I grew up in the South and distinctly remember the Southern Baptist preachings against interracial marriage based on selective (mis)readings of the Bible, against homosexuality based on selective readings of the Old Testament (pick and choose indeed; hate gays while eating your BBQ pork). I remember the constant calls for boycott of Disney parks because of “gay days”.

I don’t know what it’s like I’m a Southern Baptist church now, but I seriously doubt it’s changed much.

antonymoose 12 minutes ago | parent [-]

Well, that’s quite a bit of baggage to unpack.

In regards to “miscegenation” we have Galatians which largely renders that point moot, highlighting everyone’s love of cherry-picking scripture.

In regards to homosexuality, you have Leviticus, I assume you’re referencing. Given the widespread practice of man-boy relations as famously highlighted by the Spartans and of course recent special military operations in Afghanistan I have an incredibly hard time believing this piece of scripture is at all misinterpreted.

Regarding BBQ, I assume that’s a presence to kosher law and subsequently an attempt at calling hypocrite on the congregation. In that regard we have quite a few pieces of scripture, e.g. in Mark, effectively redefining and negating much of kosher law thereby making that issue moot.

Overall - your assumption around Southern Baptists largely stands. Our last church, my wife had to constantly deal with snide remarks because of her having previously been married to a man that went and overdosed on fentanyl. Meanwhile half the grandparents in the congregation are raising their own grandchildren for the exact same reason…

Which leads to our currently being “unchurched” as they say, because the worst part of Christianity is the other Christians ;)

watwut 4 minutes ago | parent | prev | next [-]

So like, scripture has issue with drag performance? I read bible, actually, and can argue it does not mention it.

That being said, every single denomination picks and chooses. Especially more conservative ones. And in fact, you cant take it all literally and quite a lot is not applicable.

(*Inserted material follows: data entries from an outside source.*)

| Formula | Space group | Theory | Remark | Formation energy from the elements [eV per atom] | experiment |
|---|---|---|---|---|---|
| Ga6NiLi | #123 | DFT-PBEsol | - | -0.21 | - |
| BiFeCa2O6 | #12 | DFT-r2SCAN | not the ground state | -2.11 | - |
| CrMo4Ni | P3m1 | BEEF-vdW | doubtful: it includes the strain energy of another functional's geometry | 0.40 | - |
| Zn6BeS7 | #160 | DFT-r2SCAN | - | -0.99 | - |
| Na3VSSe3 | R3m | DFT-HSE06 | - | -1.04 | - |
| PtRu5CoW5 | #44 | DFT-PBEsol | - | 0.00 | - |
| BiGd4SbS4 | #123 | BEEF-vdW | doubtful: it includes the strain energy of another functional's geometry | -1.35 | - |
| Ni2Ir4Ti2B | #139 | DFT (LDA) | doubtful: it includes the strain energy of another functional's geometry | -0.63 | - |
| NiAu2CuSn4 | C2/m | SevenNet-l3i5 (machine-learned potential) | - | -0.17 | - |
| PdLa | #63 | MACE-MPA-0 (machine-learned potential) | - | -0.84 | formation enthalpy = -150 kJ/mol (298 K, high temperature calorimetry) |
| Zn2Hg4MgTe7 | #44 | DFT-PBEsol | - | -0.30 | - |
| Re3S4Te2 | #156 | r²SCAN+rVV10 | doubtful: it includes the strain energy of another functional's geometry | -0.16 | - |
| SnSc2Te4 | R3m | vdW-DF-cx | - | -0.95 | - |
| CaSrSb4O8 | #8 | r²SCAN+D3(BJ) | - | -2.10 | - |
| TcMgF6 | #148 | MS0 | doubtful: it includes the strain energy of another functional's geometry | -2.53 | - |
| HfTl2Br5I | #107 | r²SCAN+rVV10 | - | -1.49 | - |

Calculated properties

compound & symmetry & theory & lattice parameter along the a axis [Å] & c lattice constant [Å] & ρ$_{calc}$ [g/cm³] & average nearest-neighbor distance [Å] & shortest Fe nearest-neighbour distance [Å] & distance from Fe to its farthest first-shell neighbor [Å] & experiment \\
\hline
rhombohedral BiFeO3 & R3c & DFT-PBE & 5.619 & 14.01 & 8.134 & 2.026 & 1.955 & 2.167 & a = 5.582, c = 13.878 Å (diffraction), density 8.38 g/cm³ (bulk) \\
Computed values

According to SevenNet-0 (machine-learned potential), CrGaF5 (space group Immm) has a volume of 14 Å³ per atom. At the rigid-ion Morse (force field) level, Ba2TiSi2O8 (space group P4bm) shows a volume of 15 Å³ per atom. Experimentally, it has a volume of 16.17 Å³/atom (diffraction).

First-principles data

We ran r2SCAN meta-GGA on Sc3FeC4 (Immm) and found that its atomic volume is 11.2 Å³ per atom. Experiment gives it a volume of 11.16 Å³/atom (293 K, diffraction).
When Cu2ZnSiSeS3 (Cm) is calculated with r2SCAN meta-GGA, the κph,a (300 K, r2SCAN BTE) is 7.43 W m⁻¹ K⁻¹, the κph(300 K) parallel to b from the Peierls–Boltzmann equation at the r²SCAN level is 6.54 W m⁻¹ K⁻¹, the c-axis lattice thermal conductivity at 300 K from the Boltzmann transport equation with r2SCAN is 6.65 W m⁻¹ K⁻¹, the κ-weighted median phonon MFP (r2SCAN, BTE, 300 K) is 166.1 nm, the r2SCAN-BTE orientationally averaged lattice thermal conductivity at 300 K in the isotopically pure limit is 6.93 W m⁻¹ K⁻¹ and the r2SCAN BTE 4ph share of heat-carrying phonon scattering at T = 300 K is 12.2 %.
When In6TeO12 (R-3) is calculated with Boltzmann equation in r2SCAN, the off-diagonal share of the lattice thermal conductivity at 300 K from r2SCAN Boltzmann transport is 9.82 %, the r2SCAN Boltzmann-transport lattice thermal conductivity anisotropy (highest/lowest direction) at 300 K is 1.34, the 300 K lattice thermal conductivity (LTC) in the lowest-κ direction from r2SCAN Boltzmann transport calculations is 4.56 W m⁻¹ K⁻¹, the ⟨Γ/ω⟩ (phonon BTE, r2SCAN, 300 K) is 2.44 % and the average κL at 300 K (BTE, r2SCAN) is 5.07 W m⁻¹ K⁻¹.
When TiGeO4 (Cmmm) (gap: own, wavelength: 589, thickness: 500) is calculated with r2SCAN with independent particles and r2SCANh's gap, at 589 nm, the refractive index at 589 nm (for photon energies below the direct gap) is 2.306 and the refractive-index anisotropy Δn at 589 nm (when below the direct energy gap) is 0.172.
We ran linear response in r2SCAN on Cu2ZrGa (P6_3/mmc) and found that its electron-phonon coupling constant λ is 0.44.
We ran r2SCAN+U on the (001) surface plane of Ni2Te3O8 (C2/c) and found that its surface energy σ is 0.52 J/m².
When NaPrPb (P6_3/mmc) is calculated with r2SCAN meta-GGA, the incompressibility is 42 GPa.
When RuSi2 (Cmce) is calculated with an optimally tuned hybrid with spin-orbit coupling, the computed energy gap is 0.80 eV.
formula  symmetry  case  method  work function [eV]
CaPb(110)  P4/mmm, #123  film thickness 5.0 Å  HSE06  2.67
Y3Ni2CuAl3  -  film, in (10-10) orientation,, roughly 12 angstroms thick, using the ordered phase's crystallographic axes  r²SCAN  3.03
SrAgZnSi2  I-4m2  (100) surface, 4.3 Å film  HSE03  3.47
WPt4(110)  I4/m, #87  film thickness 8.8 Å  MGGAC  4.91
PtNiSb4(110)  P2/m, #10  film thickness 12.6 Å  WC  4.65
Ni3Cu2Ga  Cmmm  (100) surface, 7.3 Å film  LDA  4.97
MgRu2Ge2(100)  I4/mmm, #139  film thickness 6.3 Å  PBEsol  4.51
BaSc2S3(11-20)  P-3m1, #164  film thickness 3.8 Å  r2SCAN+SOC  2.11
Simulation summary

[DFT-r2SCAN] In₆AsSb₅ (P4mm), cadmium replacing indium (next to 2 In and 8 Sb), 1 in 12: change in average atomic volume = -2.548 %
[DFT-HSE06] AgBC₄N₄ (P4̄3m), iridium replacing silver, 1 in 4 (remark: doubtful: a label or description may not fit the structure that was computed): change in average atomic volume = -9.645 %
Computed values

compound  space group  case  method  remark  result
cubic LiSiB  F-43m  -  r²SCAN+rVV10  -  enthalpy of formation -0.18 eV per atom
rhombohedral LiYS2  R-3m  -  r²SCAN+rVV10  -  enthalpy of formation -2.14 eV per atom
(110) cubic Mn2VGe surface  Fm-3m  -  RPBE  relaxed again to a volume 12% smaller than its try's  Ead of N using RPBE -1.53 eV
tetragonal HgZn3Te4  I-42m  -  HSE06 hybrid DFT  -  theoretical minimum vertical gap between the valence and conduction bands 1.56 eV; bandgap calculated with spin–orbit coupling (SOC) 1.25 eV
monoclinic Sr11MgV24O72  Pm  -  HSE06 hybrid DFT  -  bandgap calculated with spin–orbit coupling (SOC) 4.22 eV
tetragonal Ca4MnF10  I4/m  -  r²SCAN+U  -  modulus of elasticity in shear 40 GPa; tensile modulus 105 GPa
monoclinic BaNi3As2  C2/m  -  r2SCAN meta-GGA  -  theoretical energy gap 0.00 eV
monoclinic Ag2HgGeTe2Se2  C2  -  G0W0 with spin-orbit coupling  -  theoretical energy gap 0.37 eV
monoclinic Na2SbBr5  C2  -  r²SCAN+rVV10  -  volume 31.1 Å3/atom
triclinic In24GaAl7N32  P1  -  r²SCANh  -  enthalpy of formation -0.39 eV per atom
(111) L12 TiCo3 surface  Pm-3m  sites: 1  RPA, on RPBE's structures  -  ΔE_H* (RPA) -0.62 eV; CO adsorption energy (RPA) -1.03 eV; E_ads(H) − E_ads(CO) (RPA) 0.41 eV
monoclinic BaSr3Zr4O12  Pm  -  r2SCAN meta-GGA  -  volume 14.2 Å3/atom
rhombohedral Bi10Te3  R-3m  -  r²SCAN+rVV10  -  ρ 8.91 g cm⁻³; decomposition energy ΔEd (compound minus competing phases) 6 meV per atom; crystal binding energy relative to isolated atoms 2.62 eV per atom; density of states at the Fermi energy 0.06 per eV per atom
(0001) trigonal Co2GaGe2 surface  P-3m1  -  the study of adsorption in BEEF-vdW (on RPBE's structures)  -  σ_BEEF-vdW(ΔE_ads(H)) 0.08 eV; BEEF-vdW uncertainty in the adsorption energy of CO 0.15 eV; BEEF-vdW error estimate for the adsorption energy of H relative to that of CO 0.11 eV
orthorhombic MgFeIr  Imma  -  r2SCAN meta-GGA  -  theoretical energy gap 0.00 eV
fluorite-type PtSn2  Fm-3m  neutral Sn vacancy, Sn-rich  r2SCAN meta-GGA  -  defect formation enthalpy ΔHf 0.35 eV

RbI [P63/mmc, no. 194] / B3PW91 / calculated electronic band gap: 5.19 eV [measured: RbI (rocksalt, Fm-3m): band gap 6.1 eV]
Ir2Pt [I4/mmm] / WC / calculated electronic band gap: 0.00 eV
Ca2AuBi [Fm-3m] / HSE (remark: doubtful: the gap is so narrow that the bands may be crossed or inverted) / calculated electronic band gap: 0.07 eV
AlTa [P213, no. 198] / HSE / calculated electronic band gap: 0.00 eV [measured: AlTa (phase not stated): band gap 0 eV (metallic, no gap)]
AgCr2BiBr8 [I422] / HSE (remark: not the ground state) / calculated electronic band gap: 2.79 eV
AlMo6Si [Pm-3, no. 200] / TM / calculated electronic band gap: 0.00 eV
ordered Sc0.5Ga0.5N [R-3m, no. 166], uniaxial [11-20] strain of +2.4%, laterally clamped / r²SCAN / calculated electronic band gap: 1.80 eV
BeZn2S3 [Imm2] / DSH / calculated electronic band gap: 4.69 eV
Li2Ga [Cmcm], +1% uniaxial strain along [010] / HSE / calculated electronic band gap: 0.00 eV
Hf3SrBaS8 [Cm, no. 8] / r²SCAN+D3(BJ) / calculated electronic band gap: 2.02 eV
ZnCaRb2F6 [Fm-3m, no. 225] / r²SCAN+D4 / calculated electronic band gap: 6.39 eV
In3TlBr4 [Cmmm, no. 65] / rev-vdW-DF2 / calculated electronic band gap: 1.21 eV
SnCuLa [P63mc, no. 186], same cell size and shape as LaAuSn / TASK / calculated electronic band gap: 0.00 eV
L12 Ni3Cr / HSE / calculated electronic band gap: 0.00 eV
Zn2SrCs2Se2S2 [C2/m, no. 12] / HSE12 / calculated electronic band gap: 3.57 eV
ScTaO4 [P21/c] / HSE / calculated electronic band gap: 4.14 eV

beardyw 2 hours ago | parent | prev [-]

> pick and chose which parts of scripture to stand by

OK. Next time you read the parable of the good Samaritan I want you to reframe it as "The Good Drag Queen". That's how you are meant to see it.

antonymoose an hour ago | parent [-]

I read it as a take encouraging me to render aid to anyone in a dire emergency regardless of their background.

dpark an hour ago | parent [-]

That’s a very narrow reading. The parable was in response to the question “who’s my neighbor” in the “love thy neighbor” statement and Jesus basically said “even those you hate”(i.e. the Samaritans).

antonymoose 27 minutes ago | parent | next [-]

I can love you and still disagree with the things you do and not endorse them. These are not in conflict.

dpark 10 minutes ago | parent [-]

This claim hinges on the idea that homosexuality is a thing you do and not a part of who you are. You can love someone while hating a thing they do. You cannot love someone while hating who they are.

The conservative Christian notion that homosexuality is a choice to is honestly super weird to me because I certainly never chose heterosexuality. It’s one of those things that only makes sense while you’re in it and it’s constantly being beat into you, and with some distance you see that it’s ridiculous.

antonymoose 4 minutes ago | parent [-]

You’re free to believe whatever it is you like - that’s your belief system. I didn’t intend to start a theological debate ultimately. Only highlight as a counterpoint to the GP that going to church in the modern era really feels like you have to pick one side or another and that it’s simply an extension of politics rather than an higher-order thing.

wizzwizz4 25 minutes ago | parent | prev [-]

"Even those you hate" is too strong a reading, in my view. "Even those you are bigoted towards", perhaps. (Jesus did say elsewhere to love your enemies, but I don't think this parable says that.)

dpark 23 minutes ago | parent [-]

> Even those you are bigoted towards

I agree this is a better reading. Of course this makes it even more apt guidance for the Southern Baptists (and others) who preach bigotry.